The mayor, Pierre Bacque, told Reuters he had recently left the French conservative party The Republicans in the aftermath of the allegations against presidential candidate Francois Fillon that he misused public funds to pay his wife for work she may not have done.

Fillon, who turns 63 on Saturday, this week promised to fight "to the end" despite the scandal and being placed under formal investigation.

"It's a democratic gesture before all else. But, moreover, it's true, several of the National Front's ideas and those of Marine Le Pen suit me. Not all of them but some," Bacque said of his endorsement of Le Pen.

Residents of Le Vaudoue expressed mixed views on the matter.

"Her political ideas, her language, all this, I like it. She really is my idol," said retiree Giselle Caille.

"She scares me. She scares me, her ideas scare me, her story scares me, her proposals too," said another village resident Nicolas, a computer scientist.

Le Pen arrived at the town hall to a cheering crowd and proceeded to a meeting room where Bacque officially signed his endorsement in front of the media and a crowd of a few dozen supporters.

"In this 2017 election, we will have the endorsements needed because we have an important number of elected officials thanks to the last regional elections, to the last municipal elections and to the last departmental elections," Le Pen said of the 500 endorsements needed to run in the presidential race.

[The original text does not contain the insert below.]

IrRuNb6 (Pm-3, no. 200) by DFT (r2SCAN) -> shear modulus 101 GPa, Young's modulus 264 GPa, Poisson ratio 0.31, density 10.4 g/cm³, hydrostatic bulk modulus 227 GPa, universal anisotropy index 0.58
Hf2Pd2Zn3 (C2/m) by DFT (r2SCAN) -> shear modulus 58.8 GPa, Young's modulus 155 GPa, Poisson ratio 0.32, density 11 g/cm³, hydrostatic bulk modulus 142 GPa, universal anisotropy index 0.25
Al3Pd2Ti3 (Immm, no. 71) by DFT (r2SCAN) -> shear modulus 59.4 GPa, Young's modulus 155 GPa, Poisson ratio 0.30, density 5.83 g/cm³, hydrostatic bulk modulus 131 GPa, universal anisotropy index 1.8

The National Front leader also said a few words about her EU parliamentary immunity being lifted on Thursday for tweeting pictures of Islamic State violence.

"I was profoundly shocked. You know, we are used to being persecuted by all means possible and imaginable. The last to date, I was sued by the public prosecutor's office for having wanted to defend the honour of my electors who are millions of French people and who were accused of having a ideology close to Daesh (Arabic acronym for Islamic State)," she said.

Centrist Emmanuel Macron would come top in the first round of France's presidential election ahead of far-right leader Le Pen, according to an Odoxa poll, the first to show Macron with a first-round lead.

The former economy minister would win 27 percent of the vote in the April 23 first round followed by Le Pen at 25.5, leaving conservative Francois Fillon eliminated at 19 percent, the poll showed.